Charles D Hixson charleshixsn at earthlink.net
Wed Feb 7 17:10:07 PST 2007


janderson wrote:
> Andreas Kochenburger wrote:
>> BLS wrote:
>>> I guess here is a need for further explaination.
>>>
>>> Either I am an complete idiot (not completely unrealistic) and 
>>> missunderstood something, or a new, quit radical, programming 
>>> paradigmn change is on it s way.  I mean it is difficult to realize 
>>> the implications.
>>> Bjoern
>>
>> I am not a D programmer (yet) only observing what is happening.
>>
>> I compare the new "code generation at compile-time" stuff in D with 
>> Forth. Forth also has a built-in interpreter & compiler which extends 
>> the language and can also execute macros at compile-time through 
>> EVALUATE. Of course Forth is much more low-level than D. But IMO the 
>> new mixins are not a "radical programming paradigm change".
>>
>> Perhaps I just did misunderstand something?
>>
>> Andreas
> 
> I'm not familiar with forth.  Can you provide some examples?  Does it 
> allow partial macro definitions.  Can you apply string operations on 
> them at compile time?
> 
> -Joel

Forth is a Polish, as opposed to reverse Polish, language.
Every word understood by the system is a command.
Forth doesn't exactly HAVE a grammar.  What it has is two 
stacks.  (Sometimes more, but the additional stacks are 
optional, and their usage is inconsistent at best.)
Forth commands generally operate on the stack.  There are 
exceptional commands, those marked IMMEDIATE, which operate on 
the input stream.

E.g.:
1 means push a 1 to the top of the stack.  (This is typical of 
all integer literals.  Floats are, or were, not standardized.)

+ means add together the top two items on the stack (removing 
them from the stack) and push their sum onto the top of the stack.

dup means take the value (number?) at the to of the stack and, 
without removing it, push it to the top of the stack.
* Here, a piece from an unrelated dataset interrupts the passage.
{"formula": "Ti2CN", "sg": "R-3m", "case": "+2% biaxial strain in the (0001) plane", "xc": "DFT-r2SCAN", "(0001) out-of-plane strain [%]": -1.016}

does means examine the top of the stack.  If it's true, 
continue execution, if not, skip down to the word following 
the end marker.

It's been too long or I'd give a few more examples.  The 
important thing to note is that words are executed without 
respect to grammar, but with the ability to determine their 
context.

Forth is very similar to LISP, only with a simpler grammar. 
I.e., the grammar is simple serial execution, with  certain 
words (those marked immediate) able to manipulate the input 
stream to determine what will be the next in order.

N.B.:  I'm discussing a basic Forth system, approximating 
FIG-FORTH, which is as close to standardized as Forth gets. 
There have been considerable variations.  My favorite was 
Neon, an Object-Oriented Forth for the Mac from Kyria Systems 
(now long defunct).  If they hadn't died while attempting to 
transition to MSWind95 I might have ended up as a Forth 
programmer.

But don't confuse Forth, in any of it's variations, with D. 
Forth didn't really create compiled code...and it also wasn't 
an interpreter in any normal sense of the term.  (I'd say 
isn't, but I'm not really familiar with current Forths.) 
Forth was what was called a "Threaded Interpretive Language". 
  It might be best to say that you didn't program Forth, you 
built a software machine that when run did what you wanted to 
program to accomplish.

OTOH, looked at from a different angle, the closest analog to 
Forth is Smalltalk.  But Smalltalk has too much grammar. 
Still, they both have that system library that is grown by 
users...and which makes the environment both richer and more 
complicated to use than languages like D, where the libraries 
are more distinct from the language.